What is being asked
Use the entries below to count the lines that hold the word "experimental"; answer with the number only.

Collection entries
---
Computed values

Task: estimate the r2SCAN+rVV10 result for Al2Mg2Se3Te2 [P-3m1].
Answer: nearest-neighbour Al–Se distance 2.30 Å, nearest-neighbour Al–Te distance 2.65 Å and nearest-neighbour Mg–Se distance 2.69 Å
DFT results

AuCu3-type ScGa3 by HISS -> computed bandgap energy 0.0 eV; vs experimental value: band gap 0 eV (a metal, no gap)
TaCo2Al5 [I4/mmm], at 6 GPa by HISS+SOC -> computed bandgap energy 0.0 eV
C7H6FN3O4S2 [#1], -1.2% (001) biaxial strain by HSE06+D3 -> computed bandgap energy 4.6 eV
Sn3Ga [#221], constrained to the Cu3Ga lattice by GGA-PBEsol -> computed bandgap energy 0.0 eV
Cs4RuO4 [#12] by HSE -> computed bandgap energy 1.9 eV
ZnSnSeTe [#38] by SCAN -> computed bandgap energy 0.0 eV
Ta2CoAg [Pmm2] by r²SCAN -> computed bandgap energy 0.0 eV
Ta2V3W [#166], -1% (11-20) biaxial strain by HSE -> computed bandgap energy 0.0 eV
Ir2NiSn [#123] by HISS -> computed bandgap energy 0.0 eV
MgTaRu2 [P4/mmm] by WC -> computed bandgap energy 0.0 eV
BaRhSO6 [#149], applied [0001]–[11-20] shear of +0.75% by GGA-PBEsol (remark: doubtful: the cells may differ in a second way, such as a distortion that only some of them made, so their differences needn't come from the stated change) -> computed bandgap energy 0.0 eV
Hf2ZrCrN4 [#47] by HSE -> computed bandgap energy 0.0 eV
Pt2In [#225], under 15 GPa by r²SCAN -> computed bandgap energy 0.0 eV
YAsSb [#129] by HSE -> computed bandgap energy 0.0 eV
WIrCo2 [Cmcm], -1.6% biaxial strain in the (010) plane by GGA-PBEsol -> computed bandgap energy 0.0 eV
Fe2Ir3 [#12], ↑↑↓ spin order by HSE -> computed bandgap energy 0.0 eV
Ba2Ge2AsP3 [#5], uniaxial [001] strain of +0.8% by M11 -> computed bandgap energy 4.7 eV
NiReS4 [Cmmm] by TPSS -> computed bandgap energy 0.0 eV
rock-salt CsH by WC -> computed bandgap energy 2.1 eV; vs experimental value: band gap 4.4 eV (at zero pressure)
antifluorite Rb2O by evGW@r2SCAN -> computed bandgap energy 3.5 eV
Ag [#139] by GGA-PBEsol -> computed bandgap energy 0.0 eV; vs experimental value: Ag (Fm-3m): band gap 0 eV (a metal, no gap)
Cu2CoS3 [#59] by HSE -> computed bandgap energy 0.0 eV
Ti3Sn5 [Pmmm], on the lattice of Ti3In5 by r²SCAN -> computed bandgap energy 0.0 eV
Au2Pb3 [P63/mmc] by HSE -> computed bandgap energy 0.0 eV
---
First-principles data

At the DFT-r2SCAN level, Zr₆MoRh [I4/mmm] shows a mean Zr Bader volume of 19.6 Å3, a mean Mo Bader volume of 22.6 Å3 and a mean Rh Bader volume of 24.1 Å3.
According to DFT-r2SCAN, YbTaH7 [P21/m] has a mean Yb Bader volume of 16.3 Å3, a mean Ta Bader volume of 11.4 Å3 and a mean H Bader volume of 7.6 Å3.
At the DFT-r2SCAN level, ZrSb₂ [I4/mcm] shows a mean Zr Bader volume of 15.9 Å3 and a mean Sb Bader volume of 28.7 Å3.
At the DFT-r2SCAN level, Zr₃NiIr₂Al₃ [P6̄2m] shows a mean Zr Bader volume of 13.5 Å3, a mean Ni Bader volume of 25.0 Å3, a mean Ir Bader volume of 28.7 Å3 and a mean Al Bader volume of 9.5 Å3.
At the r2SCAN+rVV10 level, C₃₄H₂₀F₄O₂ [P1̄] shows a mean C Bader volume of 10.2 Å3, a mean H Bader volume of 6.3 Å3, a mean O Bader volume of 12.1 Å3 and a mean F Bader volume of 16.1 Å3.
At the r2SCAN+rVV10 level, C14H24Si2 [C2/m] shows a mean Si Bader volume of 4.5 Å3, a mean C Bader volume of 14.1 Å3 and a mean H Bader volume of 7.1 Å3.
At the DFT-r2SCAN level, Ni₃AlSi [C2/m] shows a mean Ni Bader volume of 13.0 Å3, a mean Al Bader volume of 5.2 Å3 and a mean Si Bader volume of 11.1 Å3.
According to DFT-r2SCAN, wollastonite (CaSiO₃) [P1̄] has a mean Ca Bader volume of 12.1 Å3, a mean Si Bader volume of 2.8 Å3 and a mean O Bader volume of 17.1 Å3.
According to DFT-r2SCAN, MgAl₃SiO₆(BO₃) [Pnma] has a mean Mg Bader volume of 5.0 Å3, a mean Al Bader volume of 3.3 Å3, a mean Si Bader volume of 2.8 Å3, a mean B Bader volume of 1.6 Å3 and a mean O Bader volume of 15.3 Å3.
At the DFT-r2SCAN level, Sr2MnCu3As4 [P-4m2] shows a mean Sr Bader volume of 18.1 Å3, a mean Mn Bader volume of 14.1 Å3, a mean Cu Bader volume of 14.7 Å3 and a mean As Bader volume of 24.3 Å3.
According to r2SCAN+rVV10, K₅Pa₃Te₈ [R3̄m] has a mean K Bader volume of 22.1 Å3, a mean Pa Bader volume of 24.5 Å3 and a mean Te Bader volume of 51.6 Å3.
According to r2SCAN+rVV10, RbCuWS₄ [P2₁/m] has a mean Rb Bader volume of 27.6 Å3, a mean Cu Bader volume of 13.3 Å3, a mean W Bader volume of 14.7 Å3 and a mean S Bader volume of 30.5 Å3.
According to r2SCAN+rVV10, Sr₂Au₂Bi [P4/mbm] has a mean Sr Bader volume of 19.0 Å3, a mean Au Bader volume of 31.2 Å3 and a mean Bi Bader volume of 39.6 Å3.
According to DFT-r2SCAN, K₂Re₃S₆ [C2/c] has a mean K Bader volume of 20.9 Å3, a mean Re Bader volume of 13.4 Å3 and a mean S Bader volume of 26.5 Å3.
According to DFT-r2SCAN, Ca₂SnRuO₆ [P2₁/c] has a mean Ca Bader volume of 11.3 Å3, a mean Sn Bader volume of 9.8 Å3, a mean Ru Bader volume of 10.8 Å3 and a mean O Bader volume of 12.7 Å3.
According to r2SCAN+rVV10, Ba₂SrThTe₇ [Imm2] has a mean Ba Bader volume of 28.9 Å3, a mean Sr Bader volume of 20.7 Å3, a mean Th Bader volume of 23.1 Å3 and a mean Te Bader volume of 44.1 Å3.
---
Solution to the exercise
3